Say for instance you get a two book deal. You get paid in 3 blocks for each book.

  • for signature on the contract (so you get a nice chunk of 2/6 straightaway as you sign for both)
  • for producing the manuscript
  • on publication

My agent scared me to death when he said that it may be 10 books in before I start making any serious money. Especially because everyone thinks authors are instant millionaires – me included at the beginning. Money is wonderful but building a readership is very important. Don’t despair when you hear the words ‘I love your book, I’ve passed it around to all my friends!’ It might not help your bank balance to hear that short-term, but it will long-term. And when you see your book heavily discounted don’t gulp. People will buy books if they are priced well and you will build up a strong fan base. And pass it to friends abroad. You need the word spreading. A lot of people when they ‘find’ a new author, go and buy all the back list. Think of a slow but sure burn.

So at first you’re likely to get a sixth of your advance for the manuscript (which will have secured your book deal no doubt) and 2 x sixths for signing the contract for book 1 and book 2. A half – in short.
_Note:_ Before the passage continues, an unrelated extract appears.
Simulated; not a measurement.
{"formula": "La2Rh4PtSn3", "space_group": "P-4m2", "property": "Mössbauer parameters", "of": {"nucleus": "119Sn"}, "method": {"name": "r²SCAN", "program": "dft", "known_error": "In our tests its isomer shifts missed 27 measured ones by 0.12 mm/s on average, and its splittings were typically a quarter off, and too large for tin(II)."}, "notes": ["The parameters are for atoms at rest. Velocities are for the γ ray of 23.87 keV. The splitting has the sign of eQVzz, for the excited level's tabulated quadrupole moment Q of −132 mb (Stone, IAEA, INDC(NDS)-0833, 2021). A site's number counts its element's sites in the structure's order.", "The isomer shift is against CaSnO₃ or SnO₂, from the density at the nucleus by a straight line that is fitted to the measured shifts of 27 sites. How well it ranks similar crystals hasn't been tested.", "Spin–orbit coupling is left out, which can move the gradients at and beside Pt and Sn. In our tests it moved some heavy elements' by next to nothing, and Bi's in Bi₂Se₃ by over half."], "structure": {"cell": {"a": 4.341, "c": 11.225}, "sites": [["La", "2g", 0, 0.5, 0.2644], ["Rh", "1a", 0, 0, 0], ["Rh", "1b", 0.5, 0.5, 0], ["Rh", "2g", 0, 0.5, 0.6424], ["Pt", "1c", 0.5, 0.5, 0.5], ["Sn", "1d", 0, 0, 0.5], ["Sn", "2g", 0, 0.5, 0.8732]], "relaxed_in": "r²SCAN", "starting_structure": "a calculated one from the Alexandria database"}, "values": {"sites": {"Sn1": {"isomer_shift_mm_per_s": 1.81, "quadrupole_splitting_mm_per_s": 1.03, "Vzz_1e21_V_per_m2": -12.4, "asymmetry": 0, "Vzz_axis": "along c"}, "Sn2": {"isomer_shift_mm_per_s": 1.66, "quadrupole_splitting_mm_per_s": 0.64, "Vzz_1e21_V_per_m2": -7.75, "asymmetry": 0.11, "Vzz_axis": "along c (towards a neighbouring Rh)"}}, "mean_isomer_shift_mm_per_s": 1.71}, "ground_state": {"method": "r²SCAN", "program": "dft", "energy_above_hull_meV_per_atom": 98, "magnetic_order": "none"}, "notes_on_the_results": {"notes": ["By Löwdin's projections, Sn1's valence shell holds 1.40 s and 2.69 p electrons, of which the p orbital along the axis of Vzz holds 0.95 electrons, and the two across it 0.87 each on average; Sn2's valence shell holds 1.34 s and 2.80 p electrons, of which the p orbital along the axis of Vzz holds 0.97 electrons, and the two across it 0.92 each on average. These counts move charge from anions to cations, so they compare only between sites with like neighbours, and to about 0.03 electron. In our tests an imbalance of under 0.2 electron followed the gradient poorly. In a few test crystals an s electron was worth about +3.6 mm/s of shift, and a p electron −0.4."]}, "run_times": {"this_property": ["r²SCAN single point with electric field gradients (10 atoms, 1,960 k-points): 31 s on 16 vCPUs (AMD EPYC).", "r²SCAN single point with electric field gradients (10 atoms, 864 k-points): 84 s on 4 vCPUs (Intel Xeon).", "r²SCAN single point (10 atoms, 384 k-points): 79 s on 4 vCPUs (Intel Xeon).", "Together these used 19 vCPU-minutes."]}}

You’ll get paid for any foreign rights deals made as well – some pay out a flat fee, others pay on signature and publication. There are also large-print and audio rights and digital ebook rights. Some of these might not be in hard cash – they may be set against your royalties helping you to earn out quicker – it all depends what your agent has agreed.

Royalties get paid at the end of March and the end of September. You should get a royalty statement that will show you how your books are doing, even if you haven’t earned out. Even with smallish advances, it can take a few years to earn out but it does happen – I’ve earned out on a few of my books now. PLR rights are paid in February and ALCS payments are made in February and August.
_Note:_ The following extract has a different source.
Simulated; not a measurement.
{"formula": "FeS2", "space_group": "Pa-3", "property": "the band gap in the modified Becke–Johnson potential, a semilocal stand-in for a hybrid", "method": {"name": "the mBJ potential, starting from the crystal as relaxed in r²SCAN", "program": "VASP 6.6.1", "run_in": "mBJ", "in_general": "Tran and Blaha's potential (2009) is made for gaps. It is self-consistent on the ground state's structure and magnetic order, without spin–orbit coupling. In our tests against measured gaps, it erred by 0.2 eV without bias for 29 common s–p semiconductors, where r²SCAN was 0.55 too low. mBJ averaged 0.7 too low for wide-gap insulators, 0.4 for empty d shells and 1.3 for copper(I). Open d shells can be far off. VASP gives the potential and its levels, and our own scripts find the band edges.", "caveats": ["The authors of mBJ fitted its two parameters to the measured band gaps of 23 solids, and this crystal may have been among them."]}, "values": {"band_gap_in_mBJ_in_eV": 1.46, "excess_of_the_least_direct_gap_over_the_band_gap_in_mBJ_in_eV": 0.02}, "structure": {"cell": {"a": 5.403}, "sites": [["Fe", "4a", 0, 0, 0], ["S", "8c", 0.385, 0.385, 0.385]], "relaxed_in": "r²SCAN", "starting_structure": "a measured one from the Crystallography Open Database"}, "notes_on_the_results": {"notes": ["Band gap in mBJ, by VASP, on the structure that r²SCAN gave: 1.46 eV, indirect, from X to Γ. The least direct gap is 1.48 eV, at Γ.", "The potential's strength c, which follows from the cell's mean of |∇ρ|/ρ, is 1.23. Becke and Johnson's own potential has c = 1.", "Band gap in r²SCAN itself, by our DFT code in the ground state: 0.91 eV, indirect, from a point near k = (0.45, 0, 0) to Γ. Here k is in the reciprocal axes of the conventional cell."]}, "run_times": {"this_calculation": ["VASP, mBJ ground state and band-edge search (12 atoms, 108 k-points): 3.9 min on 16 vCPUs (AMD EPYC)."]}}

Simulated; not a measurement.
{"series": "Loss of H from AlHₙF₃₋ₙ as a radical, in the gas", "what_changes": "the number of H ligands, n", "about": "These values are gathered from the members' own records, and the series may have further members that aren't given here. A pair of members is compared in the methods that have both. The methods disagree on it if two put it in opposite orders, each by more than any stated margin, and it's otherwise too close to tell if one is within that margin. Signs are counted likewise. A percentage is null where the mean size is within the margin. Agreement between methods doesn't show that they're right.", "quantities": [{"quantity": "the reaction's enthalpy at 298 K, in kJ/mol", "methods_and_checks": ["Single points, in Gaussian bases, on PBE0-D3(BJ) structures, with shared vibrational and spin–orbit terms. CCSD(T) is in a triple-zeta basis, with MP2's correction to quadruple zeta. A member may never have been made. The check that follows covers only the members that are marked as within it. On 36 measured main-group bond enthalpies (nearly all to H, halogens or alkyls, and none of them to Ga or In), ωB97M-V is off by a mean of 10 kJ/mol (3.1%), and passes the marks that were set beforehand."], "members": [{"member": "AlHF2", "ωB97M-V": 365.7, "PBE0-D3(BJ)": 339.2, "r²SCAN-D4": 342.0, "ωB97M(2)": 355.3, "CCSD(T)": 360.9}, {"member": "AlH2F", "ωB97M-V": 358.6, "PBE0-D3(BJ)": 332.9, "r²SCAN-D4": 336.4, "ωB97M(2)": 354.5, "CCSD(T)": 355.8}, {"member": "AlH3", "ωB97M-V": 359.7, "PBE0-D3(BJ)": 333.3, "r²SCAN-D4": 337.1, "ωB97M(2)": 356.1, "CCSD(T)": 354.6}], "agreement": {"margin": 4.0, "all methods": {"on_each_member's_sign": {"agree": 3, "disagree": 0}, "on_each_pair's_order": {"agree": 0, "disagree": 0, "too_close_to_tell": 3}}, "PBE0-D3(BJ) against ωB97M-V": {"on_each_member's_sign": {"agree": 3, "disagree": 0}, "on_each_pair's_order": {"agree": 2, "disagree": 0, "too_close_to_tell": 1}, "mean_difference": -26.2, "mean_absolute_difference_as_percent_of_the_mean_size": 7.3, "mean_absolute_difference_in_changes_between_members_as_percent_of_their_mean_size": 11.3}, "r²SCAN-D4 against ωB97M-V": {"on_each_member's_sign": {"agree": 3, "disagree": 0}, "on_each_pair's_order": {"agree": 2, "disagree": 0, "too_close_to_tell": 1}, "mean_difference": -22.8, "mean_absolute_difference_as_percent_of_the_mean_size": 6.3, "mean_absolute_difference_in_changes_between_members_as_percent_of_their_mean_size": 21.1}, "ωB97M(2) against ωB97M-V": {"on_each_member's_sign": {"agree": 3, "disagree": 0}, "on_each_pair's_order": {"agree": 0, "disagree": 0, "too_close_to_tell": 3}, "mean_difference": -6.03, "mean_absolute_difference_as_percent_of_the_mean_size": 1.7, "mean_absolute_difference_in_changes_between_members_as_percent_of_their_mean_size": 95.8}, "CCSD(T) against ωB97M-V": {"on_each_member's_sign": {"agree": 3, "disagree": 0}, "on_each_pair's_order": {"agree": 2, "disagree": 0, "too_close_to_tell": 1}, "mean_difference": -4.23, "mean_absolute_difference_as_percent_of_the_mean_size": 1.2, "mean_absolute_difference_in_changes_between_members_as_percent_of_their_mean_size": 32.4}}}, {"quantity": "the length of the bond that breaks, in Å", "methods_and_checks": ["Relaxed in PBE0-D3(BJ), in the DFT code. On 33 measured gas-phase bond lengths, PBE0-D3(BJ) is off by a mean of 0.009 Å (0.5%), and passes the marks that were set beforehand."], "members": [{"member": "AlHF2", "PBE0-D3(BJ)": 1.557}, {"member": "AlH2F", "PBE0-D3(BJ)": 1.574}, {"member": "AlH3", "PBE0-D3(BJ)": 1.584}]}]}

I’m always surprised how many new authors don’t know about this… everytime your book is borrowed from a library, you get a cut. It’s a small cut – but it mounts up! It’s capped at £6,600 per year and gets paid (very promptly) in February, once a year.  There are also Irish public lending rights which need to be synchronised with the British ones.  Go to www.bl.uk/plr and go to Registration Service Forms/Leaflets section for more information on this.

Also register your ebooks and audio books with PLR.  You’ll find the ISBN number if you look up the CDs online.

As soon as you have an ISBN number for your book – register it at this address, http://www.plr.uk.com/ . You’ll need to do it before the end of June for it to be included in the next year’s figures so don’t miss out.

AND if your book gets sold for large print rights – you’ll have a separate ISBN number and need to register that.

If, as happened to me, your books are given new jackets over time check the ISBN number has or hasn’t changed – because you’ll need to register the new ISBN if it has (as it had changed in my case).

Also register your books with Irish PLR, http://www.plr.ie/tag/irish-plr/.

And also register all your books – including translated ones because PLR rights for a lot of countries are collected via ALCS so it can be quite a chunk – at www.alcs.co.uk (the Authors’ Licensing and Collection Society) They recover monies due to you which have been collected when anyone has used your work and you are due secondary royalties – in performances for instance. There is a one off fee of £25.00 but that is taken from your first due monies so there is nothing to pay up front.  They don’t pay out on ebooks or audio books YET but if they have ISBN numbers, register them anyway because you might save yourself some time if they ever do start to collect on them.

Also register any articles you have written for national newspapers and magazines – you’ll need the ISSN number of the magazine which is situated IN the barcode (see the ALCS site for how to find it) So don’t cut out your article and throw the rest of the publication away until you’ve recorded it.

Articles have to have been written on a freelance basis.